Vending machines apparently have a long history: the first was allegedly constructed by Heron of Alexandria in about 100 BC. Heron was an inventor who in addition to creating a coin-operated machine dispensing holy water, also invented the first steam-powered engine.
So it is not surprising that over the past two millennia vending machines have diversified into a supplying a wide range of products, from drinks and snacks to flowers, newspapers, books and artworks.
A book vending machine in Łódź, Poland. Photo: Greg Richards
The idea of strange, random stuff being dispensed by machine has always appealed, but what stimulated the current post was a sighting of the “Health Food Wall” at Schiphol Airport. Health food, airports and walls are not ideas that go easily together. Is it possible to get healthy food from a machine at one of the world’s busiest airports?

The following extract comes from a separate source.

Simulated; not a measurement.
{"property": "local vibrational modes of a defect", "host": "monoclinic HfO₂", "formula": "HfO2", "defect": "Zr on a site of Hf paired with an interstitial H", "symbol": "Zr_Hf–H_i", "charge": "-1", "space_group_of_the_host": "P2_1/c", "series": ["Local modes of an interstitial H paired with another defect, in monoclinic HfO₂", "Local modes of Zr_Hf–H_i in monoclinic HfO₂, by charge", "Local modes of Zr_Hf–H_i(-1) across hosts"], "method": "Every value is calculated by DFT, and not measured, in the plane-wave PAW program VASP 6.6.1, and is in the meta-GGA r²SCAN unless it's under another method's name. The cell has 96 sites, on the lattice of r²SCAN in our DFT code, with one mean-value k-point, a cutoff of 500 eV and the PAW files H_GW, Hf_sv_GW, O_GW_new and Zr_sv_GW. Its charge has a uniform background, and its forces no correction for that. Each run began with a rough one in PBEsol, from neutral atoms, whose mismatch in charge can set off a BRMIX warning there. The form and spin that it starts from were the lowest at this charge in HSE06, in a search of many sites, shapes and spins in our DFT code, on an earlier build, in which this charge is stable for some Fermi levels. Such a search misses a lower form in about 4% of cases. r²SCAN relaxed that start, and moved the light atom (H#1) by ±0.02 Å along three axes. The other force constants began as the perfect supercell's in r²SCAN, with guessed springs for new bonds. Those that a local mode needs were then calculated, by further moves along it, until at least 95% of it lay along calculated moves. That analysis is by our own code. To compare methods, the screened hybrid HSE06 and the GGAs PBEsol and RPBE were each set to relax the defect in that cell, and to move it there along the highest of those modes, up to three (only the highest of a degenerate set), allowing for a small change in their shape. All keep that one lattice. Each method's own would change its values. There is no dispersion term, spin–orbit coupling, temperature or zero-point expansion of the lattice.", "lab_check": "For modes of H, r²SCAN passed a check against 43 measured lines, mostly stretches, in Si, Ge, III–V and II–VI compounds and oxides. Taking the anharmonic fundamental where one is given, it was 3.3% off on average and 12% at worst, and its changes between defects in one host were 15% off, with the right sign in all 61 that were over 3%. Ten of those stretches have only a harmonic value, which was 5% too high on average. With the same anharmonic shifts, HSE06 was about 4% off (mostly too high), PBEsol 6% (mostly too low) and RPBE 3%. Over both H and heavier atoms, 45 isotope shifts were 4.6% off. Most of the measured lines were read in abstracts, reviews and tables, and no mode in a gap of the host's bands was among them.", "known_error": "In 95 defects in oxides, nitrides and other crystals with wide gaps, a cell of about twice this size changed local modes by 0.5% on average and 2.6% at most, but for one that relaxed otherwise. A 2×2×2 k-mesh changed those of about 120 defects by 0.2% on average and 3% at most. Harder PAW files at 950 eV changed 115 defects' modes by 0.5% on average and 7% at most, and two others' structure or state. Moving every atom changed three defects' by at most 0.2%. A mode near a band's edge can count as local in one cell and not in another, and one can be missed if it's weakly localised, above all in a gap, or if it lies mostly on a displaced neighbour. Under 1,000 cm⁻¹ HSE06's values, which come from its forces, typically differ by under 1% from those that its energies give, but by up to 7% in the cases that were checked.", "definitions": "A local mode here lies outside the perfect crystal's phonon bands (over 1% above their top, or in a gap and 2.5% clear of them), and has at least 30% of its kinetic energy on the light atoms and their neighbours. The defect's other atoms may have modes of their own, which are given apart, and only where they were calculated and lie over 2% above the bands. The point group is that of the atoms within about 3 Å of the defect, to 0.05 Å. Modes that it makes degenerate are given as one, at their mean, since the cell's shape and its k-points can split them, and can lower the point group too. Wavenumbers are harmonic unless they're called anharmonic, and are for each element's commonest isotope. Whether a mode shows in infrared absorption or Raman scattering isn't calculated. A light atom's force constants and own wavenumbers are with every other atom held, along its three principal axes, and aren't lines of a spectrum. Its quartiles are those of the wavenumbers among which its kinetic energy along that axis is shared once all atoms move. Inside the host's bands these are rough, since they rest mostly on the perfect crystal's force constants, and are no sharp lines. A small v is a vacancy.", "notes": ["PBEsol has no values, as it relaxed to another structure, or put the unpaired electrons elsewhere."], "structure_in_r²SCAN": {"shape": "One H lies between the sites, with 1 Hf at 1.98 Å, 1 Zr at 1.98 Å and 4 O at 2.14 to 2.24 Å. One Zr lies on a 7-fold site of Hf, with 1 H at 1.98 Å and 7 O at 2.06 to 2.36 Å. Those two atoms are 1.98 Å apart.", "point_group": "C1", "atoms_Å": {"H#1": "0.000 0.000 0.000", "Hf#2": "-0.521 0.100 1.906", "Zr#3": "-0.052 -1.914 -0.514", "O#4": "1.312 -0.737 -1.523", "O#5": "-1.880 -0.994 0.435", "O#6": "-1.255 1.664 0.618", "O#7": "0.583 -1.586 1.470", "Hf#8": "-2.274 0.531 -0.999"}, "largest_force_left_eV/Å": 0.008}, "electrons_in_r²SCAN": {"net_spin_μB": 0, "least_gap_within_one_spin_at_the_k_point_eV": 3.78, "energies_of_other_net_spins_above_it_unrelaxed_eV": {"2 μB": 3.99}}, "top_of_the_host's_phonon_bands_in_r²SCAN": "820 cm⁻¹, from the force constants of a perfect cell of 144 sites. Those lack the long-range field of the longest longitudinal optical waves, which may lie higher, or in a gap.", "local_modes": [{"r²SCAN_wavenumber_cm⁻¹": 1516, "degeneracy": 1, "lies": "85% above the host's phonon bands", "shares_of_its_kinetic_energy": {"H#1": 0.98}, "moves_for_a_longest_of_1": {"H#1": "-0.61 0.40 0.69"}, "changes_of_bonds_with_those_moves": {"H#1–Hf#2": -0.84, "H#1–Zr#3": 0.55, "H#1–O#4": 1.02, "H#1–O#5": -0.49, "H#1–O#6": -0.87, "H#1–Hf#8": -0.36}, "isotopes_in_r²SCAN": [{"change": "D in place of H at H#1", "wavenumber_cm⁻¹": 1086, "shift_cm⁻¹": -429.7, "ratio_of_H's_to_D's": 1.396}], "by_method_cm⁻¹": {"r²SCAN": 1516, "HSE06": 1494, "RPBE": 1512}, "methods'_range_as_%_of_their_mean": 1.5}, {"r²SCAN_wavenumber_cm⁻¹": 1398, "degeneracy": 1, "lies": "70% above the host's phonon bands", "shares_of_its_kinetic_energy": {"H#1": 0.98}, "moves_for_a_longest_of_1": {"H#1": "0.23 0.91 -0.33"}, "changes_of_bonds_with_those_moves": {"H#1–Hf#2": 0.34, "H#1–Zr#3": 0.81, "H#1–O#5": 0.7, "H#1–O#6": -0.49, "H#1–O#7": 0.82, "H#1–Hf#8": -0.12}, "isotopes_in_r²SCAN": [{"change": "D in place of H at H#1", "wavenumber_cm⁻¹": 1002, "shift_cm⁻¹": -395.4, "ratio_of_H's_to_D's": 1.394}], "by_method_cm⁻¹": {"r²SCAN": 1398, "HSE06": 1402, "RPBE": 1370}, "methods'_range_as_%_of_their_mean": 2.3}, {"r²SCAN_wavenumber_cm⁻¹": 992, "degeneracy": 1, "lies": "21% above the host's phonon bands", "shares_of_its_kinetic_energy": {"H#1": 0.79, "O#5": 0.09, "O#7": 0.07}, "moves_for_a_longest_of_1": {"H#1": "0.76 0.04 0.64", "O#5": "-0.05 -0.05 0.05", "O#7": "-0.03 0.06 -0.02"}, "changes_of_bonds_with_those_moves": {"H#1–Hf#2": -0.42, "H#1–Zr#3": 0.23, "H#1–O#5": 0.63, "H#1–O#6": 0.24, "H#1–O#7": -0.65, "H#1–Hf#8": 0.93}, "isotopes_in_r²SCAN": [{"change": "D in place of H at H#1", "no_value": "It then mixes with other modes, or no longer counts as local."}], "by_method_cm⁻¹": {"r²SCAN": 992, "HSE06": 990, "RPBE": 956}, "methods'_range_as_%_of_their_mean": 3.7}], "light_atoms_in_r²SCAN": [{"atom": "H#1", "neighbours_Å": {"Hf#2": 1.978, "Zr#3": 1.982, "O#4": 2.14, "O#5": 2.17, "O#6": 2.174, "O#7": 2.24, "Hf#8": 2.54}, "principal_axes": [{"axis": "-0.61 0.39 0.69", "force_constant_eV/Å²": 8.35, "own_wavenumber_cm⁻¹": 1501, "quartiles_cm⁻¹": [1520, 1520, 1520]}, {"axis": "0.22 0.92 -0.32", "force_constant_eV/Å²": 7.09, "own_wavenumber_cm⁻¹": 1383, "quartiles_cm⁻¹": [1400, 1400, 1400]}, {"axis": "0.76 0.04 0.65", "force_constant_eV/Å²": 3.1, "own_wavenumber_cm⁻¹": 915, "quartiles_cm⁻¹": [990, 990, 990]}], "harmonic_zero_point_energy_saved_by_D_meV": 68}], "bonds_by_method_Å": {"H#1–Hf#2": {"r²SCAN": 1.978, "HSE06": 2.009, "RPBE": 1.983}}, "host_crystal": {"primitive_cell_Å": ["5.1136 0.0000 -0.0068", "0.0000 5.1816 0.0000", "-0.8647 0.0000 5.2237"], "supercell_matrices": {"96 sites": [[0, 0, -2], [2, 0, 1], [-1, -2, 0]]}}, "run_times": ["r²SCAN relaxation, force constants and local modes, in VASP, in the small cell (97 atoms): 2,115 s on 16 vCPUs (AMD EPYC).", "HSE06 relaxation and displacements, in VASP, in the small cell (97 atoms): 7,783 s on 32 vCPUs (Intel Xeon).", "PBEsol relaxation and displacements, in VASP, in the small cell (97 atoms): 1,097 s on 16 vCPUs (AMD EPYC).", "RPBE relaxation and displacements, in VASP, in the small cell (97 atoms): 1,279 s on 16 vCPUs (AMD EPYC).", "r²SCAN single point at another spin, in VASP, in the small cell (97 atoms): 175 s on 32 vCPUs (AMD EPYC)."]}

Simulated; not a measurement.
{"formula": "HfNI", "space_group": "R-3m", "property": "band gap", "method": {"name": "HSE06, without phonons or spin–orbit coupling, but for the values that name the coupling", "program": "dft", "known_error": "In our tests on 150 semiconductors to which it gave 1 to 4 eV, HSE06 missed the measured gap by 0.3 eV on average, and was up to about 1 eV too narrow in ionic ones."}, "notes": ["HSE06's band edges were sought on its k-mesh, at points where the ground state's bands lie at or near their edges, and where its own levels pointed to a narrower gap. So a place that symmetry doesn't fix is usually taken from those bands, and is only rough.", "The change that spin–orbit coupling makes to the gap is from HSE06 made self-consistent with it.", "In our tests on 16 gaps under 4 eV, HSE06 with the coupling was 0.2 eV narrower than measured on average, and it can be 1 eV narrower in an ionic crystal.", "Coordinates of k are in the reciprocal axes of the conventional cell.", "The remaining notes are on the crystal's structure and ground state.", "A real form can lie above another if it is made at high pressure or temperature. DFT can also misrank two forms, as r²SCAN puts rutile above anatase, and hcp Co above bcc."], "caution": "The crystal's structure or ground state is in some doubt; see the notes after the results.", "structure": {"cell": {"a": 3.688, "c": 31.475}, "sites": [["Hf", "6c", 0, 0, 0.2068], ["N", "6c", 0, 0, 0.1392], ["I", "6c", 0, 0, 0.3901]], "relaxed_in": "r²SCAN+rVV10", "starting_structure": "a calculated one from the Materials Project"}, "values": {"band_gap_eV": 1.75, "gap_type": "indirect", "valence_top_at": "zone-boundary point k = (0, 0, 1.5)", "conduction_bottom_at": "near k = (0.33, 0.32, 0.34)", "least_direct_gap_eV": 2.99, "least_direct_gap_at": "Γ", "band_gap_with_spin_orbit_eV": 1.32, "least_direct_gap_with_spin_orbit_eV": 2.54}, "ground_state": {"method": "r²SCAN+rVV10", "program": "dft", "energy_above_hull_meV_per_atom": 40, "band_gap_eV": 1.21, "band_gap_with_spin_orbit_eV": 0.81, "magnetic_order": "none"}, "notes_on_the_results": {"notes": ["The remaining notes are on the crystal's structure and ground state.", "The crystal lies 40 meV per atom above another structure of this formula, one built by analogy with a form of ZrNI, in space group Pmmn."]}, "run_times": {"this_property": ["HSE06 single point with band energies, 2 runs (6 atoms): 11 s (49 k-points, bands at 2 k-points) and 72 s (128 k-points, bands at 1 k-point) on 16 vCPUs.", "HSE06+SOC single point with band energies (6 atoms, 49 k-points, bands at 2 k-points): 85 s on 16 vCPUs (AMD EPYC).", "Together these used 45 vCPU-minutes."]}}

The Dutch Health Food Wall has been around for a while, serving vegan snacks for those on the go. According to the Food Wall’s inventor Anouk Snelders, the aim is to promote healthy eating, to have a positive impact on the environment and contribute to animal welfare. Health Food Wall is supposed to meet a need for fast healthy food for people who don’t have time to cook.
Photo: Greg Richards
The Health Food Wall may seem strange, but context is everything. There is a long tradition in the Netherlands of getting ‘food from the wall’, as purchasing food from a vending machine is called in Dutch. There is a long history of specialised businesses offering a range of snacks from vending machines, or ‘automats’. This trend first arose in Berlin, where Quisiana opened the world's first automat restaurant in 1895. The Germans then exported the idea (and the machinery) across the Atlantic, with the company Horn & Hardart opening the first American automat in Philidephia in 1902.
The Netherlands was a bit late catching on, with the first chain of automats founded in 1941 in Amsterdam. The FEBO company still provides automat-vended items including krokets, frikandellen, hamburgers and Kaassoufflé, along with a counter where you can get french fries, drinks, and hamburgers. Febo now has 75 branches spread across the Netherlands. The success of Febo and other automat operators turned the concept of ‘eating from the wall’ a part of Dutch cultural heritage.
Food from the wall, the original way.
But the idea of getting food from a machine has spread much further, and has produced some interesting food experiences. One of these is the bread vending machine, as in the Romanian city of Sibiu, for example.
Even in France, where the consumption of fresh bread is baked into the culture, one increasingly encounters baguette dispensers.
Japan is probably the country with the highest density of vending machines in the world. With a total of 5 million vending machines there is 1 for every 23 people. You can take a quick tour of the many different options on this website. Examples include bananas, sake vending machines, which in some cases include the option of an accompanying snack, and even edible insects: “including chocolate-covered silkworms and grasshoppers, dried scorpions and tarantulas, as well as insect udon.” In China, you can get really fresh food from live crab vending machines, which also dispense crab vinegar and ginger tea.
Vending machines have come a long way since Heron’s time. But perhaps the biggest advance is the shift from coin-operated to card-operated machines, which hopefully reduce the chances of losing your money!